Matej Kavas is 6-foot-8, shoots a lot of 3s, makes a good amount of them, has a silent letter in his name which instantly makes him cooler, comes from a place in Slovenia that I don’t even know how to begin to try and pronounce, and wants you to make some noise. 

He will not leave the stage until the noise is made. 

Seriously. 

I actually love that his first introduction to Husker fans is telling them they’re not giving him enough love. And he hit the drop.

 

No. 4: Haanif Cheatham

Cheatham, a 6-foot-6 senior guard who has played college ball at Marquette and Florida Gulf Coast, was very excited to be in PBA. Stopping to pose for the cameras is a baller move.

 

No. 3: Thorir Thorbjarnarson

The one who stayed. 

The Iceland native got maybe the loudest reception of any player from Husker fans. Probably because he stayed. Or because his presence on the team means we may get another season of his teammates eating weird Icelandic food while Thorbjarnarson laughs at them. Or because we get to use “God of Thunder” gifs still. 

Regardless, Thorbjarnarson soaked that all up. A kiss to the crowd? A little smirk at the end? He knows you love him. And now that Johnny Trueblood is gone, he can become Mr. Plus-Minus.

 

No. 2: Akol Arop

Honestly, this was a two-man race.

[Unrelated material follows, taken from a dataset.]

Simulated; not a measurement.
{"formula": "Tl2SrCr2O8", "space_group": "R-3m", "property": "orbital make-up of the electronic states", "method": {"name": "r²SCAN, with Löwdin's projections of the states", "program": "our DFT code", "known_error": "In our tests on 61 crystals, our DFT code and VASP agreed within 0.05 eV on a centre and 1 point on a share nine times in ten, but another choice of orbitals often changes a share by 10 to 60% of itself, and typically moves a centre by 0.1 eV, or by 0.3 for an early metal's d and 0.7 for a metal's p."}, "notes": ["Our DFT code projects the states on free atoms' orbitals, made orthogonal by Löwdin's method, and our own script averages over energy, so counts and shares are approximate.", "A shell's centre is the mean energy of the middle 80% of its filled states, over all its element's atoms, and its marks are the means around their 10% and 90% points. Its count includes its share of the bonds, so a formally empty shell has one too.", "What a shell has below the lowest energy that is counted, as in the 2s bands of N, O and F, is left out, so its count can be short.", "Energies are from the valence-band top, and states are counted down to −12 eV, or −17 for Tl 6s. A shell may have gaps between its marks, so its centre is a mean and needn't be a level. Weight in a distant band can pull a mark far out, and the centre too.", "The shares of the highest filled and the lowest empty state are means over any states that are degenerate with them. Those within 0.3 eV can differ, since a flatter band nearby can outweigh that state.", "The rest of the states lies in shells that aren't named, such as most elements' outer s, or in no orbital, as between the atoms. Most metals' empty p shells aren't projected on, so their neighbours' counts and shares take in part of that weight.", "The empty d shell of Sr is projected on for the shares, and not for the counts.", "The d shell of Sr is wide enough to take in part of the neighbours' states, so its weight in the filled states can be too high.", "These states are calculated without spin–orbit coupling, which would split Tl 6p.", "The remaining notes are on the crystal's structure and ground state.", "In a chromate or an alkali metal's vanadate, the gap in r²SCAN can be too wide, as four were by 15 to 23% in our tests."], "structure": {"cell": {"a": 5.695, "c": 21.913}, "sites": [["Tl", "6c", 0, 0, 0.2009], ["Sr", "3a", 0, 0, 0], ["Cr", "6c", 0, 0, 0.3966], ["O", "6c", 0, 0, 0.3222], ["O", "18h", 0.1576, 0.8424, 0.5787]], "relaxed_in": "r²SCAN", "starting_structure": "a calculated one from the Materials Cloud three-dimensional crystals database, as copied in the data set Massive Atomic Diversity"}, "values": {"filled_shells": {"Tl 6s": {"electrons_per_atom": 1.8, "centre_eV": -2.21, "lower_mark_eV": -5.1, "upper_mark_eV": -0.2}, "Tl 6p": {"electrons_per_atom": 0.5, "centre_eV": -3.26, "lower_mark_eV": -4.9, "upper_mark_eV": -1.1}, "Cr 3d": {"electrons_per_atom": 3.9, "centre_eV": -3.88, "lower_mark_eV": -4.6, "upper_mark_eV": -2.8}, "O 2p": {"electrons_per_atom": 4.7, "centre_eV": -2.29, "lower_mark_eV": -4.2, "upper_mark_eV": -0.7}}, "shares_within_0.3_eV_of_the_valence_band_top_percent": {"O 2p": 52, "Tl 6s": 42, "Cr 3d": 3, "Tl 6p": 1, "the rest": 2}, "shares_within_0.3_eV_of_the_conduction_band_bottom_percent": {"Cr 3d": 54, "O 2p": 34, "Tl 6p": 5, "Sr 4d": 1, "the rest": 5}, "shares_of_the_highest_filled_state_percent": {"O 2p": 50, "Tl 6s": 46, "Tl 6p": 1, "Cr 3d": 1, "the rest": 3}, "shares_of_the_lowest_empty_state_percent": {"Cr 3d": 54, "O 2p": 32, "Tl 6p": 8, "the rest": 6}}, "ground_state": {"method": "r²SCAN", "program": "our DFT code", "energy_above_hull_meV_per_atom": 2, "magnetic_order": "none"}, "run_times": {"this_property": ["Our DFT code, r²SCAN single point with density of states, 2 runs (13 atoms, 5×5×5 k-mesh, 12×12×12 k-mesh for the density of states): 15 to 17 s each on 16 vCPUs (AMD EPYC).", "Of these, the runs added for the analysis of the shells (methods run: r²SCAN) used 4.0 vCPU-minutes.", "Of these, the runs added for the analysis of the band edges (methods run: r²SCAN) used 4.5 vCPU-minutes.", "A calculation may also rest on runs that weren't added for it."]}}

You can rank three through 10 any way you choose. Akol Arop, a freshman forward from Creighton Prep in Omaha, and Jervay Green, another JUCO guard from Western Nebraska C.C., are in a league of their own. 

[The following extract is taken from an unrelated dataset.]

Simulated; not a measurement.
{"formula": "Sc3GaAl3", "space_group": "Imm2", "property": "orbital make-up of the electronic states", "method": {"name": "r²SCAN, with Löwdin's projections of the states", "program": "our DFT code", "known_error": "In our tests on 61 crystals, our DFT code and VASP agreed within 0.05 eV on a centre and 1 point on a share nine times in ten, but another choice of orbitals often changes a share by 10 to 60% of itself, and typically moves a centre by 0.1 eV, or by 0.3 for an early metal's d and 0.7 for a metal's p."}, "notes": ["Our DFT code projects the states on free atoms' orbitals, made orthogonal by Löwdin's method, and our own script averages over energy, so counts and shares are approximate.", "A shell's centre is the mean energy of the middle 80% of its filled states, over all its element's atoms, and its marks are the means around their 10% and 90% points. Its count includes its share of the bonds, so a formally empty shell has one too.", "Energies are from the Fermi level, and states are counted down to −17 eV. A shell may have gaps between its marks, so its centre is a mean and needn't be a level. Weight in a distant band can pull a mark far out, and the centre too.", "Densities of states are of both spins, and are converged to about 5%, except beside narrow peaks and in dips. Those at the Fermi level are averaged over about 0.1 eV, so beside a steep edge they take in its tail.", "The rest of the states lies in shells that aren't named, such as most elements' outer s, or in no orbital, as between the atoms. Most metals' empty p shells aren't projected on, so their neighbours' counts and shares take in part of that weight.", "The d shell of Sc is wide enough to take in part of the neighbours' states, so its weight in the filled states and at the Fermi level can be too high.", "The remaining notes are on the crystal's structure and ground state.", "r²SCAN can give a metal moments that are too large, or that the real one lacks, and can choose the wrong order."], "caution": "The crystal's structure or ground state is in some doubt; see the notes after the results.", "values": {"filled_shells": {"Sc 3d": {"electrons_per_atom": 1.9, "centre_eV": -1.47, "lower_mark_eV": -4.7, "upper_mark_eV": -0.2}, "Ga 4s": {"electrons_per_atom": 1.0, "centre_eV": -7.15, "lower_mark_eV": -9.2, "upper_mark_eV": -3.1}, "Ga 4p": {"electrons_per_atom": 2.4, "centre_eV": -3.19, "lower_mark_eV": -6.8, "upper_mark_eV": -0.9}, "Al 3p": {"electrons_per_atom": 2.4, "centre_eV": -2.82, "lower_mark_eV": -6.6, "upper_mark_eV": -0.8}}, "states_at_the_fermi_level_per_eV_per_atom": 0.5, "mean_states_per_eV_per_atom_in_ranges_from_the_fermi_level": {"−1.5 to 0 eV": 0.56, "−0.3 to 0 eV": 0.55, "0 to 0.3 eV": 0.54, "0 to 1.5 eV": 0.54}, "shares_at_the_fermi_level_percent": {"Sc 3d": 68, "Al 3p": 18, "Ga 4p": 6, "Ga 4s": 1, "the rest": 8}, "states_at_the_fermi_level_per_eV_per_atom_of_its_element": {"Sc 3d": 0.79, "Ga 4s": 0.022, "Ga 4p": 0.19, "Al 3p": 0.2}}, "structure": {"cell": {"a": 3.295, "b": 4.341, "c": 18.678}, "sites": [["Sc", "2a", 0, 0, 0], ["Sc", "2a", 0, 0, 0.396], ["Sc", "2b", 0, 0.5, 0.1966], ["Ga", "2b", 0, 0.5, 0.63], ["Al", "2a", 0, 0, 0.5556], ["Al", "2a", 0, 0, 0.8395], ["Al", "2b", 0, 0.5, 0.7642]], "relaxed_in": "r²SCAN", "starting_structure": "a calculated one from the Alexandria database"}, "ground_state": {"method": "r²SCAN", "program": "our DFT code", "energy_above_hull_meV_per_atom": 65, "magnetic_order": "ferromagnetic", "kind_of_order_is_decided_in_this_method": false}, "notes_on_the_results": {"notes": ["Within 1.5 eV of the Fermi level the density of states, per eV and atom and averaged over about 0.1 eV, is highest (0.75) at −0.45 eV. Within 1.5 eV of the Fermi level it is lowest (0.44) at +0.80 eV.", "The remaining notes are on the crystal's structure and ground state.", "The magnetic order is undecided, since the lowest states are too close to rank with confidence."]}, "run_times": {"this_property": ["Our DFT code, r²SCAN single point with density of states (7 atoms, 11×11×11 k-mesh, 20×20×20 k-mesh for the density of states, spin-polarised): 2.3 min on 16 vCPUs (AMD EPYC)."]}}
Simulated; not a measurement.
{"formula": "SrCN2", "space_group": "R-3m", "property": "point defect", "of": {"defect": "O on N's site"}, "method": {"name": "r²SCAN supercell at one k-point, searched from several starting structures in PBEsol, corrected for its size, and set against HSE06's band edges", "program": "VASP 6.6.1, with our DFT code for the band edges and the permittivity, and pydefect 0.10.1 for the correction", "known_error": "Twenty donors' levels were 0.15 eV from measured ones on average, but the seven deeper than 0.1 eV were 0.4 off and the worst 1.4; formation energies were 0.5 eV off for Schottky and Frenkel pairs, nearly all in halides, and a like calculation of neutral oxygen vacancies was 0.8 eV off."}, "notes": ["Charges from +1 to −1 were calculated, in a supercell of 48 atoms whose images lie 9.7 Å apart. There, at one mean-value k-point, away from Γ, VASP relaxed eight defect structures with PBEsol, and then, with r²SCAN, the best at each charge that the defect held. A relaxation stops, often at its first step in the second functional, once it is predicted to gain under 4 meV more in the first or 8 meV in the second, and that gain is counted. One that runs out of steps may have up to 50 meV left. The size correction (after Kumagai and Oba) uses a static permittivity of 6.2 to 9.5 by axis.", "The remaining notes are on the crystal's structure and ground state.", "The gap in r²SCAN is typically 20 to 30% too narrow, by our tests."], "caution": "Some of these results are doubtful; see the notes after them.", "values": {"host_band_gap_eV": 4.38, "stable_charges": [1, 0, -1], "transition_levels": [{"charges": "+1/0", "above_valence_band_eV": 2.99, "below_conduction_band_eV": 1.39}, {"charges": "0/-1", "above_valence_band_eV": 3.15, "below_conduction_band_eV": 1.23}], "formation_energy_with_fermi_level_at_valence_band_top_eV": {"+1": -0.58, "0": 2.41, "-1": 5.57}, "formation_energy_with_fermi_level_in_mid_gap_eV": 1.61, "growth_for_these_energies": {"favours_the_defect": "most", "chemical_potentials_from_elements_at_0_K_eV": {"O": -4.08, "N": -1.03}, "in_equilibrium_with": ["elemental C", "N₂ gas at 1000 K and 1 bar", "solid SrO from the Materials Project"]}, "unpaired_electrons": {"+1": 0, "0": 1, "-1": 0}, "capture_of_a_carrier": {"charge_before": 0, "captures": "hole", "zero_phonon_line_eV": 2.99, "relaxation_energy_eV": 2.4, "mean_phonon_energy_meV": 81, "huang_rhys_factor": 29.8, "classical_barrier_to_nonradiative_capture_eV": 0.04, "emission_peak_if_radiative_eV": null, "emission_width_at_300_K_eV": null}}, "structure": {"cell": {"a": 3.973, "c": 15.095}, "sites": [["Sr", "3a", 0, 0, 0], ["C", "3b", 0, 0, 0.5], ["N", "6c", 0, 0, 0.4185]], "relaxed_in": "r²SCAN", "starting_structure": "a measured one from the Crystallography Open Database"}, "ground_state": {"method": "r²SCAN", "program": "our DFT code", "energy_above_hull_meV_per_atom": 0, "magnetic_order": "none"}, "notes_on_the_results": {"notes": ["Aligned by the mean electrostatic potential, HSE06's valence-band top lies 0.50 eV below r²SCAN's, and its conduction-band bottom 0.33 eV above r²SCAN's, whose gap is 3.55 eV with the supercell's settings. Unless it is said below, a deep level stays put while those edges move, so its depth changes by that edge's shift.", "At a charge of +1, it has 1 C at 1.22 Å, where N had 1 C at 1.23 Å. At a charge of 0, with one unpaired electron and 92% of the atoms' spin on one C, one N and one O, it has 1 C at 1.32 Å, where N had 1 C at 1.23 Å. At a charge of −1, it has 1 C at 1.42 Å, where N had 1 C at 1.23 Å.", "At a charge of 0 the defect can capture a hole from the valence-band top, which frees 2.99 eV. The atoms then move, by 4.7 amu^½ Å in mass-weighted distance, and give 2.40 eV to phonons, so the emission peaks at 0.59 eV. Of that relaxation, 0.40 eV is the correction for the cell's size, mostly for the ions' polarisation beyond it. The motion and its forces are only those within the cell. By the forces that set off that motion, the phonons' mean energy is 81 meV, and so the Huang–Rhys factor is 30. That makes the band 1.04 eV wide at half its height in the cold, and 1.08 eV at 300 K. The two states' parabolas cross 0.04 eV up, which is the classical barrier to capture without light. Any error in HSE06's gap passes into these energies. Stiff modes rule the phonons' mean energy, so the Huang–Rhys factor is a lower bound. By these energies so much of what the capture frees goes to phonons that it would hardly give light, so its peak and width are only for information. The hole is taken from its band's edge, though by this method it first traps itself in this crystal, by 0.33 eV, which would lower the zero-phonon line by as much. In our tests in GaN, this method's emission peaks were 0.15 to 0.9 eV too low.", "N₂ and O₂ are taken as no richer than at 1000 K and 1 bar, and all else is at 0 K. With the Fermi level less than 0.58 eV above the valence-band top its energy is below zero, so it would form until it had pushed the Fermi level back.", "The charge 0 is stable by only 0.08 eV, which is within this method's error, so it may not be stable at all. Only the nearest neighbours are listed, so longer bonds may be left out. HSE06 often makes so wide a gap too narrow, by a few tenths of an eV or, in the widest, by over 2 eV, so levels may lie further from one edge or both than is given, and one just inside the true gap may be missed. The edges' error also passes into the formation energies of charged states, and of those with a shallow or localised carrier.", "Another form of this crystal is 1 meV per atom lower, so this one may be unstable to a distortion that this supercell can't hold."]}, "run_times": {"this_property": ["Our DFT code, r²SCAN single point (4 atoms, 196 k-points): 4 s on 4 vCPUs (AMD EPYC).", "Our DFT code, HSE06 single point with band energies (4 atoms, 108 k-points, bands at 2 k-points): 7 s on 16 vCPUs (AMD EPYC).", "Our DFT code, r²SCAN single point with band energies (4 atoms, 320 k-points, bands at 4 k-points): 6 s on 4 vCPUs (AMD EPYC).", "Our DFT code, r²SCAN DFPT Γ-point phonons, permittivity and Born charges with their ground state (4 atoms, 196 k-points, further k-points of its own for the field's response): 16 s on 4 vCPUs (AMD EPYC).", "pydefect, finite-size charge corrections, 9 runs: 2 to 4 s each on 4 vCPUs (AMD EPYC), summing to 29 s.", "Its runs, timed or not, include those on the perfect crystal, and any on an element, but not those behind its hull of competing phases."]}}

Arop came out and made every Nebraska fan forget he used to wear Bluejay colors. 

If you’re going to do The Carleton, you have to nail it. I think Arop nailed it.

 

No. 1: Jervay Green

The only reason Arop is not No. 1 is it feels icky to not give Green the top spot. I mean, come on. Whitney Houston’s “I Want to Dance with Somebody” while fanning yourself at the exact moment she sings “I want to feel the heat with somebody?” Green deserves to be the fan-favorite immediately. His smile was bigger than Scott Frost’s new football facility. The dude proclaimed himself the best dancer on the team and then backed it all the way up.

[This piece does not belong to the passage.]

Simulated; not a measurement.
{"formula": "BaMn(SeO4)2", "space_group": "R-3", "property": "dielectric response", "method": {"name": "r²SCAN+U (U = 1.7 eV on Mn) finite displacements for the vibrations and the Born charges, by forces and Berry phases, and HSE06 perturbation theory for the electronic permittivity, at 0 K, in its magnetic order", "program": "dft", "known_error": "In our tests of this method on magnetic insulators in which HSE06 gave a value, most of them with a U, the electronic permittivity was typically 5% from the measured one (12 crystals, whose mean errors reached 10%), and the static one typically 7% (15, many measured at room temperature, whose mean errors reached 21%)."}, "notes": ["Perturbation theory here doesn't take r²SCAN with spin, so the electronic permittivity is HSE06's, on the same structure.", "The indices and the reflectance, at normal incidence, hold well below the gap and above the vibrations, and the polarisability is by Clausius and Mossotti's relation. A single permittivity is a mean over directions, and the single index and the reflectance follow from the mean electronic permittivity. The principal indices are listed lowest first, and the birefringence is their spread.", "Tensors have x along a and y in the plane of a and b, and a Born tensor is that of the atom at its site's listed position, with a row for each direction of the field. An element's sites are numbered in the structure's order.", "The listed frequencies are harmonic, at Γ and transverse, with each degenerate set given once. Stability away from Γ wasn't calculated.", "The remaining notes are on the crystal's structure and ground state.", "In our tests on oxides of divalent Mn or Ni, the gap in r²SCAN with a U was mostly too narrow, by up to 1.8 eV.", "r²SCAN+U can choose the wrong magnetic order, or give one to a crystal that really has none."], "caution": "The crystal's structure or ground state is in some doubt; see the notes after the results.", "structure": {"cell": {"a": 5.106, "c": 22.674}, "sites": [["Ba", "3a", 0, 0, 0], ["Mn", "3b", 0, 0, 0.5], ["Se", "6c", 0, 0, 0.2447], ["O", "6c", 0, 0, 0.3176], ["O", "18f", 0.0025, 0.3107, 0.2239]], "relaxed_in": "r²SCAN+U (U = 1.7 eV on Mn)", "starting_structure": "a calculated one from the Alexandria database"}, "values": {"static_permittivity": 8.89, "electronic_permittivity": 3.0, "ionic_permittivity": 5.89, "refractive_index": 1.73, "principal_refractive_indices": [1.705, 1.746, 1.746], "birefringence": 0.041, "reflectance_below_the_gap": 0.072, "electronic_polarisability_Å3_per_formula_unit": 16.3, "static_permittivity_tensor": [[9.03, 0, 0], [0, 9.03, 0], [0, 0, 8.62]], "electronic_permittivity_tensor": [[3.05, 0, 0], [0, 3.05, 0], [0, 0, 2.91]], "born_charges_e": [{"site": "Ba", "mean": 2.69, "tensor": [[2.78, 0.08, 0], [-0.08, 2.78, 0], [0, 0, 2.5]]}, {"site": "Mn", "mean": 2.65, "tensor": [[2.65, -0.44, 0], [0.44, 2.65, 0], [0, 0, 2.67]]}, {"site": "Se", "mean": 3.35, "tensor": [[3.41, 0.27, 0], [-0.27, 3.41, 0], [0, 0, 3.23]]}, {"site": "O1", "mean": -1.51, "tensor": [[-1.31, -0.06, 0], [0.06, -1.31, 0], [0, 0, -1.91]]}, {"site": "O2", "mean": -1.5, "tensor": [[-1.28, 0.28, 0.04], [0.3, -1.93, 0.44], [0.05, 0.41, -1.3]]}], "infrared_active_frequencies_cm-1": [85, 96, 107, 169, 192, 268, 332, 384, 424, 830, 844, 850], "permittivity_that_each_adds": [1.24, 1.21, 0.68, 0.17, 1.32, 0.09, 0.09, 0.31, 0.39, 0.03, 0.09, 0.27], "other_optical_frequencies_cm-1": [114, 136, 181, 259, 353, 426, 427, 831, 846, 888], "highest_polar_longitudinal_frequency_cm-1": 911}, "ground_state": {"method": "r²SCAN+U", "program": "dft", "energy_above_hull_meV_per_atom": 52, "magnetic_order": "ferromagnetic", "kind_of_order_is_decided_in_this_method": false}, "notes_on_the_results": {"notes": ["Of the 5.89 that the ions add to the mean permittivity, 1.32 comes from the vibration at 192 cm⁻¹ (kinetic energy 70% Mn and 21% O), 1.24 from that at 85 cm⁻¹ (60% Ba and 22% O) and 1.21 from that at 96 cm⁻¹ (68% Ba, 16% Se and 15% O). The polar vibrations' mean frequency, weighted by what each adds and taken over inverse squares, is 120 cm⁻¹.", "The lowest optical vibration's kinetic energy is 60% Ba and 22% O, and the highest one's 78% O and 22% Se.", "The structure's symmetry forbids piezoelectricity.", "For comparison, the crystal was relaxed again and calculated wholly in PBEsol, with a U of 3.9 eV on Mn. Its volume there is 1.0% smaller. Its gap on the k-mesh is then 2.54 eV. That gives a mean electronic permittivity of 3.38 and a static one of 10.2, with the lowest vibration at 80 cm⁻¹. That relaxation, and any run in PBEsol with phonons or Berry phases, count in this record's times, but not in its values.", "The remaining notes are on the crystal's structure and ground state.", "The magnetic order is undecided, since the lowest states are too close to rank with confidence.", "The gap depends on the order: in r²SCAN+U and on the same k-points, another state, with opposed spins and no net moment, has a gap that is 0.12 eV wider."]}, "run_times": {"this_property": ["r²SCAN+U finite-difference Γ-point phonons with their ground state (12 atoms, 64 k-points, spin-polarised): 65 s on 16 vCPUs (AMD EPYC).", "r²SCAN+U single point with Berry-phase polarisation (12 atoms, 5×5×5 k-mesh, spin-polarised): 15 s on 4 vCPUs (AMD EPYC).", "r²SCAN+U single point with Berry-phase polarisation, 12 runs (12 atoms, 5×5×5 k-mesh, spin-polarised): 15 to 18 s each on 16 vCPUs (AMD EPYC), summing to 3.2 min.", "HSE06 single point (12 atoms, 16 k-points, spin-polarised): 13 s on 16 vCPUs (AMD EPYC).", "HSE06 DFPT permittivity and Born charges with their ground state (12 atoms, 16 k-points, further k-points of its own for the field's response, spin-polarised): 93 s on 16 vCPUs (AMD EPYC).", "PBEsol+U single point, 2 runs (12 atoms, spin-polarised): 9 s (64 k-points) and 20 s (256 k-points) on 4 vCPUs (AMD EPYC).", "PBEsol+U relaxation (12 atoms, 64 k-points, spin-polarised, 6 steps): 17 s on 4 vCPUs (AMD EPYC).", "PBEsol+U single point with band energies (12 atoms, 256 k-points, bands at 68 k-points, spin-polarised): 12 s on 16 vCPUs (AMD EPYC).", "PBEsol+U single point with band energies, 2 runs (12 atoms, 256 k-points, spin-polarised): 21 s (bands at 15 k-points) and 24 s (bands at 25 k-points) on 4 vCPUs (AMD EPYC).", "PBEsol+U DFPT Γ-point phonons, permittivity and Born charges with their ground state (12 atoms, 81 k-points, further k-points of its own for the field's response, spin-polarised): 31 s on 16 vCPUs (AMD EPYC).", "Together these used 1.9 vCPU-hours."]}}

Now if we can just get everyone to try a little harder on defense. I probably could have scored tonight and my knee gave out just walking up the steps to get to press row.

Bonus: Anyone Know what Fred was Doing?

Fred Hoiberg did a video thing with Larry the Cable Guy before the came out onto the court. I don’t know what they were saying, but at one point, Hoiberg hit a golf ball at Doc Sadler’s stomach and then ran away. All while wearing a piece of headgear I don’t even know how to begin to describe. 

https://twitter.com/DrPeteyHV/status/1177751658950008832

Welcome to the new Nebraska basketball.